Patching Array

Given a sorted positive integer array nums and an integer n, add/patch elements to the array such that any number in range [1, n] inclusive can be formed by the sum of some elements in the array. Return the minimum number of patches required.

This is a Leetcode problem.

Example 1:
nums = [1, 3], n = 6
Return 1.

Combinations of nums are [1], [3], [1,3], which form possible sums of: 1, 3, 4.
Now if we add/patch 2 to nums, the combinations are: [1], [2], [3], [1,3], [2,3], [1,2,3].
Possible sums are 1, 2, 3, 4, 5, 6, which now covers the range [1, 6].
So we only need 1 patch.

Example 2:
nums = [1, 5, 10], n = 20
Return 2.
The two patches can be [2, 4].

Example 3:
nums = [1, 2, 2], n = 5
Return 0.

Note that, we should construct all numbers from 1 to n. A dirty take on this problem would be to to go from 1 to n and add all the numbers missing in the array. But certainly this is not the optimal solution. Because we don’t actually need all consecutive numbers to get another by adding them up. For example, A=[1,2,4]. In this case we don’t need 3 to make 3 because we can make 3 by adding 1 and 2. Also we don’t need 5 either. But if we want to make 8 then we have to add 8 in the list. Once we added 8 to the list i.e. A’=[1,2,4,8] then we don’t need to add any more element until 15 (why?).

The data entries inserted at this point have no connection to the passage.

Relaxed structures: Ti4AlGeC2

In Ti4AlGeC2, one Ge atom in 4 was replaced by Si or In. All runs used one cell of 32 atoms, in which the atoms and the lattice relaxed.

Ti4AlGeC2 (P-6m2), relaxed in LDA (VASP):
{"group": "P-6m2", "cell": {"a": 3.026, "c": 13.138}, "sites": [["Al", "1c", "1/3", "2/3", 0], ["C", "2i", "2/3", "1/3", 0.2559], ["Ge", "1b", 0, 0, 0.5], ["Ti", "2g", 0, 0, 0.17], ["Ti", "2h", "1/3", "2/3", 0.3427]]}

Si substituting for Ge in Ti4AlGeC2 (P-6m2), 1 in 4, relaxed in LDA (VASP):
{"group": "P-6m2", "cell": {"a": 6.045, "c": 13.127}, "sites": [["Al", "1e", "2/3", "1/3", 0], ["Al", "3j", 0.1668, 0.3336, 0], ["C", "2h", "1/3", "2/3", 0.2568], ["C", "6n", 0.3332, 0.1666, 0.2562], ["Ge", "3k", 0.5009, 0.0018, 0.5], ["Si", "1b", 0, 0, 0.5], ["Ti", "2g", 0, 0, 0.1702], ["Ti", "2i", "2/3", "1/3", 0.3429], ["Ti", "6n", 0.0004, 0.5002, 0.1704], ["Ti", "6n", 0.1661, 0.3322, 0.3439]]}

In substituting for Ge in Ti4AlGeC2 (P-6m2), 1 in 4, relaxed in LDA (VASP):
{"group": "P-6m2", "cell": {"a": 6.07, "c": 13.275}, "sites": [["Al", "1e", "2/3", "1/3", 0], ["Al", "3j", 0.1662, 0.3324, 0], ["C", "2h", "1/3", "2/3", 0.2517], ["C", "6n", 0.3346, 0.1673, 0.2537], ["Ge", "3k", 0.0073, 0.5037, 0.5], ["In", "1b", 0, 0, 0.5], ["Ti", "2g", 0, 0, 0.169], ["Ti", "2i", "2/3", "1/3", 0.3411], ["Ti", "6n", 0.1683, 0.3366, 0.3372], ["Ti", "6n", 0.5009, 0.0018, 0.1681]]}
Relaxed structures from a DFT study of Mo on B's site in free-standing monolayer h-BN

They can include metastable forms and reference structures, such as a clean host or a free molecule. Learned potentials proposed many of the starting structures, and made any amorphous part.

A slab (B80MoN81, charge -1, net moment 4 μB), relaxed in r2SCAN+rVV10:
162
Lattice="22.4948 0 0 -11.2474 19.4811 0 0 0 16" pbc="T T F"
N -3.749 7.936 6.946
N -1.249 7.936 6.93
N 1.25 7.936 6.931
N 3.749 7.936 6.95
B -4.997 8.657 6.947
B -2.498 8.656 6.922
B 0 8.655 6.913
B 2.499 8.656 6.925
N -4.999 10.101 6.928
N -2.499 10.101 6.896
N 0 10.101 6.885
N 2.5 10.101 6.898
N 4.999 10.101 6.932
B -6.249 10.824 6.948
B -3.749 10.823 6.906
B -1.25 10.822 6.883
B 1.25 10.822 6.884
B 3.749 10.823 6.908
N -6.248 12.266 6.948
N -3.749 12.266 6.898
N -1.25 12.266 6.872
N 1.25 12.266 6.872
N 3.749 12.266 6.899
B -5 12.989 6.924
B -2.5 12.988 6.884
B 0 12.987 6.87
B 2.5 12.988 6.884
B 5 12.989 6.925
N -4.999 14.431 6.933
N -2.499 14.43 6.887
N 0 14.43 6.872
N 2.5 14.43 6.886
N 4.999 14.43 6.932
B -3.751 15.153 6.916
B -1.25 15.152 6.885
B 1.251 15.152 6.884
B 3.752 15.153 6.914
N -3.749 16.595 6.935
N -1.25 16.595 6.9
N 1.25 16.595 6.898
N 3.75 16.595 6.931
B -2.502 17.317 6.927
B 0 17.316 6.909
B 2.502 17.317 6.924
N 0 18.759 6.932
N 2.5 18.759 6.948
B 7.495 -0.001 7.002
B 9.996 -0.001 6.953
B 12.499 -0.001 6.95
B 15.001 -0.001 6.997
N 7.496 1.442 7.026
N 9.997 1.443 6.975
N 12.498 1.443 6.973
N 15 1.442 7.021
B 8.744 2.162 7.004
B 11.248 2.163 6.98
B 13.752 2.162 6.999
N 8.747 3.607 7.013
N 11.248 3.607 6.993
N 13.748 3.607 7.008
B 7.494 4.326 7.032
B 9.996 4.328 7.002
B 12.499 4.328 7
B 15.002 4.326 7.027
N -2.5 5.773 7.026
N 0 5.773 7.035
N 2.5 5.773 7.028
N 4.997 5.77 7.024
N 7.497 5.771 7.012
N 9.997 5.772 7.002
N 12.498 5.772 7.001
N 14.998 5.771 7.007
N 17.498 5.77 7.019
B -3.746 6.491 6.995
B -1.248 6.489 6.994
B 1.249 6.489 6.995
B 3.746 6.491 6.999
B 6.245 6.491 7.003
B 8.746 6.493 7.002
B 11.248 6.494 7.001
B 13.749 6.493 6.999
B 16.25 6.491 6.998
N 6.248 7.936 6.975
N 8.748 7.937 6.994
N 11.248 7.937 7.001
N 13.747 7.937 6.992
N 16.247 7.936 6.97
B 4.998 8.657 6.951
B 7.497 8.659 6.981
B 9.997 8.66 7.001
B 12.498 8.66 7
B 14.998 8.659 6.977
N 7.499 10.102 6.974
N 9.998 10.103 7.01
N 12.497 10.103 7.009
N 14.997 10.102 6.971
B 6.249 10.824 6.951
B 8.749 10.828 7.001
B 11.248 10.828 7.029
B 13.746 10.828 6.999
N 6.249 12.266 6.95
N 8.749 12.268 7.023
N 13.746 12.269 7.021
B -7.499 12.991 6.998
B 7.499 12.991 6.999
N -7.497 14.429 7.029
N 7.498 14.429 7.029
B -6.251 15.155 6.997
B 6.252 15.155 6.997
N -6.247 16.594 7.038
N 6.248 16.594 7.037
B -5.003 17.317 6.999
B 5.003 17.317 6.996
N -4.997 18.759 7.032
N -2.499 18.759 6.952
N 4.998 18.759 7.027
B 6.239 2.161 7.093
B 16.256 2.161 7.088
N 6.247 3.606 7.075
N 16.248 3.606 7.07
B -2.496 4.328 7.147
B 2.496 4.328 7.149
B 4.991 4.323 7.092
B 17.504 4.322 7.087
N 11.248 12.268 7.072
B 9.999 12.997 7.09
B 12.496 12.997 7.089
B -8.747 15.155 7.149
B 6.251 19.479 7.148
N 4.997 1.443 7.184
N 17.498 1.443 7.18
N 3.748 3.606 7.183
N 18.747 3.606 7.179
B 0 4.328 7.183
N 9.999 14.432 7.182
N 12.496 14.432 7.181
B 8.747 15.155 7.15
B -7.499 17.317 7.184
B 7.499 17.317 7.184
B -6.251 19.479 7.151
B 3.736 2.157 7.302
B 18.759 2.157 7.299
N -1.255 3.621 7.25
N 1.255 3.621 7.25
B 11.247 15.167 7.301
N -8.739 16.584 7.251
N 8.739 16.583 7.252
N -7.484 18.758 7.251
N 7.484 18.757 7.251
N 2.506 1.447 7.535
N 19.989 1.447 7.534
N 11.247 16.587 7.535
B -1.242 2.193 7.564
B 1.242 2.193 7.564
B -9.97 17.309 7.564
B 9.969 17.309 7.566
B -8.727 19.461 7.564
B 8.727 19.46 7.565
N 0 1.596 7.896
N -9.866 18.683 7.895
N 9.865 18.683 7.898
Mo 0.001 0 9.13

A slab (B80MoN81, charge -1, net moment 2 μB), relaxed in r2SCAN+rVV10:
162
Lattice="22.4948 0 0 -11.2474 19.4811 0 0 0 16" pbc="T T F"
N -1.25 12.266 6.839
N 1.25 12.266 6.839
B 0 12.987 6.837
N 0 14.43 6.84
B 9.997 -0.001 6.946
B 12.498 -0.001 6.945
N -1.25 7.937 6.945
N 1.25 7.937 6.946
B -4.998 8.657 6.937
B -2.498 8.656 6.921
B 0 8.656 6.917
B 2.499 8.656 6.924
B 4.998 8.657 6.941
N -4.999 10.101 6.908
N -2.499 10.101 6.876
N 0 10.101 6.866
N 2.5 10.101 6.877
N 4.999 10.101 6.911
B -6.249 10.824 6.936
B -3.749 10.823 6.884
B -1.25 10.822 6.858
B 1.25 10.822 6.858
B 3.749 10.823 6.886
B 6.249 10.824 6.938
N -6.248 12.265 6.948
N -3.749 12.266 6.875
N 3.749 12.266 6.876
N 6.248 12.266 6.949
B -5 12.989 6.919
B -2.5 12.988 6.857
B 2.5 12.988 6.857
B 5 12.989 6.92
N -4.998 14.43 6.943
N -2.5 14.431 6.866
N 2.5 14.43 6.865
N 4.999 14.43 6.942
B -3.751 15.153 6.916
B -1.25 15.152 6.859
B 1.251 15.152 6.859
B 3.751 15.153 6.915
N -3.749 16.595 6.946
N -1.25 16.595 6.88
N 1.25 16.595 6.879
N 3.749 16.595 6.945
B -2.501 17.317 6.925
B 0 17.317 6.89
B 2.501 17.317 6.924
N 0 18.76 6.917
B 7.496 -0.001 7.028
B 14.999 -0.001 7.026
N 9.997 1.443 6.968
N 12.498 1.443 6.967
B 8.744 2.163 7.011
B 11.248 2.163 6.968
B 13.752 2.163 7.008
N 8.747 3.607 7.012
N 11.248 3.607 6.974
N 13.748 3.607 7.009
B 7.494 4.326 7.045
B 9.996 4.328 6.985
B 12.499 4.328 6.983
B 15.002 4.326 7.04
N 7.497 5.771 7.01
N 9.997 5.772 6.975
N 12.498 5.772 6.974
N 14.998 5.771 7.006
N 17.498 5.77 7.048
B -3.747 6.492 7.023
B -1.249 6.491 7.034
B 1.249 6.492 7.036
B 3.747 6.492 7.027
B 6.245 6.491 7.008
B 8.746 6.493 6.982
B 11.248 6.494 6.97
B 13.749 6.493 6.979
B 16.25 6.49 7.003
N -3.749 7.937 6.95
N 3.749 7.937 6.954
N 6.248 7.936 6.963
N 8.748 7.937 6.969
N 11.248 7.937 6.97
N 13.747 7.937 6.966
N 16.247 7.936 6.959
B 7.497 8.659 6.962
B 9.998 8.66 6.978
B 12.498 8.66 6.976
B 14.998 8.659 6.958
N 7.499 10.102 6.959
N 9.998 10.103 7.001
N 12.497 10.103 7
N 14.996 10.102 6.957
B 8.749 10.828 7
B 11.248 10.828 7.034
B 13.746 10.828 6.999
N 8.749 12.268 7.044
N 13.746 12.268 7.044
B -7.498 12.99 7.019
B 7.499 12.99 7.019
B -6.25 15.154 7.031
B 6.25 15.154 7.031
B -5.001 17.317 7.035
B 5.001 17.317 7.033
N -2.499 18.759 6.957
N 2.499 18.759 6.955
N 7.496 1.443 7.056
N 14.999 1.443 7.052
B 6.24 2.161 7.14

Basically, as long as cumulative sum so far is greater than the number we need to create , we are good. But id cumsum falls below the current number (between 1 to n) we need to create , then we have to add the current cumsum to itself (why?). This is because we assumed at any particular time cumsum is equal or greater than the current element we need to create. That is we doubling the cumsum when we add a missing element.

Below is the implementation of the above idea in O(n) time and O(1) space.

public static int minPatches(int[] nums, int n) {
	int sum = 1;
	int i = 0;
	int count = 0;
	
	while(sum <= n){
		if(i < nums.length && nums[i] <= sum){
			sum+=nums[i++];
		}
		else{
			sum<<=1;
			count++;
		}
	}
	
	return count;
}